Silt and clay are both the result of the physical and chemical breakdown of the minerals in rocks. They main difference is in chemical composition and particle size.
Silt is composed of silicate minerals, or those containing silicon and oxygen.
Clay is composed of metal silicates, or silicates with metals like magnesium or aluminum associated with it.

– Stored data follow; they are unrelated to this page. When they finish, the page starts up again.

Simulation summary

compound; symmetry; theory; remark; heat of formation [eV atom⁻¹]
Al3In2As5; No. 44; GGA-PBEsol; -; -0.33
AlCu2Ti3; No. 123; GGA-PBEsol; -; -0.19
Al4SbAsBi2; No. 82; WC; -; -0.10
Zn5CuIr2; No. 139; r²SCAN; -; -0.22
Cd2Pb2AsP2Sb; C2; HSE; -; 0.03
Al5Hf; No. 65; r2SCAN-L; -; -0.21
Fe2RuCuSr2Si4; No. 21; HSE; doubtful; -0.39
Cd2SrRb2S4; No. 12; TM; doubtful: it includes the strain energy of another functional's geometry; -1.24
LuLaLi2Te4; No. 10; r²SCAN; -; -1.52
AlCa2N4; No. 139; rMS-RPBEl; -; 0.18
IrNiMg2; No. 225; GGA-PBEsol; -; -0.20
ZrCd2N2; No. 164; r2SCAN+SOC; -; -0.67
NiPtFe; No. 107; MACE-MPA-0 (machine-learned potential); -; -0.13
Ba4AsBiO; No. 107; SevenNet-l3i5 (machine-learned potential); -; -1.50
distrontium stannate; No. 55; MACE-MPA-0 (machine-learned potential); -; -2.53
MnCd4Se2Te3; No. 44; HSE; not the ground state; -0.68
Ag2CaBaTe2F2; No. 99; AM05; doubtful: it includes the strain energy of another functional's geometry; -1.85
Sn3Cu2; No. 164; r2SCAN-L; -; 0.16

But in terms of handling the two as part of an experiment, the main discernible difference is particle size. Sand particles are larger than silt particles which are in turn larger than clay particles. Silt particles are about 0.05 to 0.002 millimeters in size. Clay particles are smaller than micrometer in size. So silt particles are too small to really be felt with your fingers like grains of sand. But wet silt will feel very smooth like finely ground baking flour. Clay particles are so small that they will simply feel sticky. You won’t be able to move them around your fingers like silt particles. This stickiness will be the main difference between the two in terms of touch.
aviratdhodare
Silt is composed of fine-grained clay in usual parlance. However, note the Wiki comment:
Though silt and clay are classified as fine soils, they have some differences between them. – Clay particles are very smaller in size compared to silt particles, even though all soils with particle size <0.075mm are classified as either silt or clay. – Clay contains clay minerals, while silts do not contain clay minerals.
Ribbon test – clay will form a ribbon if a mixture of water and clay is rolled in hand – clay will join with other particles of clay to form a molecular string fused to each other. Silt will not work for this.
A non-technical test is to see whether the soil is a fertile plant-growth footing. True clay isn’t. Example: kudzu jungles here in Appalachian supposed “clay country.”